Work instruction — The records below are to be duplicated character for character.
════════
First-principles data

formula; space group; case; lab value; method; electron affinity [eV]
CdK2SbH; P21/m; (100) slab, film 21.2 angstroms in thickness; -; HSEsol; 0.90
In2Al3N5; C2; (100) surface, 7.3 Å film; -; r2SCAN+D3(BJ); 3.46
FeSnMgF6; C2; (100) slab, film 7.9 angstroms in thickness; -; HSE12s; 2.05
MoTe2; P-6m2; sheet, 2 layers; MoTe2 (P63/mmc): electron affinity 4.14 eV (film, 5.6 nm, UPS valence edge combined with the Tauc gap); DFT-HSE06; 3.69
Zn4CdS4Se; I-4m2; (100) slab, film 3.9 angstroms in thickness; -; DFT-PBEsol; 3.48
MgGaAs; C2; (100) surface, 7.4 Å film; -; DFT (LDA); 4.46
CuLaBaS3; P21/m; (010) slab, film 4.1 angstroms in thickness; -; HSE12s; 2.22
Li2NaSb; Fm-3m; (110) slab, film 12.0 angstroms in thickness; -; DFT-r2SCAN; 2.75
ordered Ga0.6Al0.4P; Imm2; (010) slab, film 9.6 angstroms in thickness; -; mBEEF; 4.57
K3BP2; C2/c; (110) surface, 18.5 Å film; -; DFT-r2SCAN; 1.09
SnHgNa2Se4; I-4; (100) slab, film 13.5 angstroms in thickness; -; DFT-HSE06; 3.92
In2AgTe3I; Cm; (010) slab, film 8.9 angstroms in thickness; -; AM05; 4.02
════════
Worked solution —
First-principles data

formula; space group; case; lab value; method; electron affinity [eV]
CdK2SbH; P21/m; (100) slab, film 21.2 angstroms in thickness; -; HSEsol; 0.90
In2Al3N5; C2; (100) surface, 7.3 Å film; -; r2SCAN+D3(BJ); 3.46
FeSnMgF6; C2; (100) slab, film 7.9 angstroms in thickness; -; HSE12s; 2.05
MoTe2; P-6m2; sheet, 2 layers; MoTe2 (P63/mmc): electron affinity 4.14 eV (film, 5.6 nm, UPS valence edge combined with the Tauc gap); DFT-HSE06; 3.69
Zn4CdS4Se; I-4m2; (100) slab, film 3.9 angstroms in thickness; -; DFT-PBEsol; 3.48
MgGaAs; C2; (100) surface, 7.4 Å film; -; DFT (LDA); 4.46
CuLaBaS3; P21/m; (010) slab, film 4.1 angstroms in thickness; -; HSE12s; 2.22
Li2NaSb; Fm-3m; (110) slab, film 12.0 angstroms in thickness; -; DFT-r2SCAN; 2.75
ordered Ga0.6Al0.4P; Imm2; (010) slab, film 9.6 angstroms in thickness; -; mBEEF; 4.57
K3BP2; C2/c; (110) surface, 18.5 Å film; -; DFT-r2SCAN; 1.09
SnHgNa2Se4; I-4; (100) slab, film 13.5 angstroms in thickness; -; DFT-HSE06; 3.92
In2AgTe3I; Cm; (010) slab, film 8.9 angstroms in thickness; -; AM05; 4.02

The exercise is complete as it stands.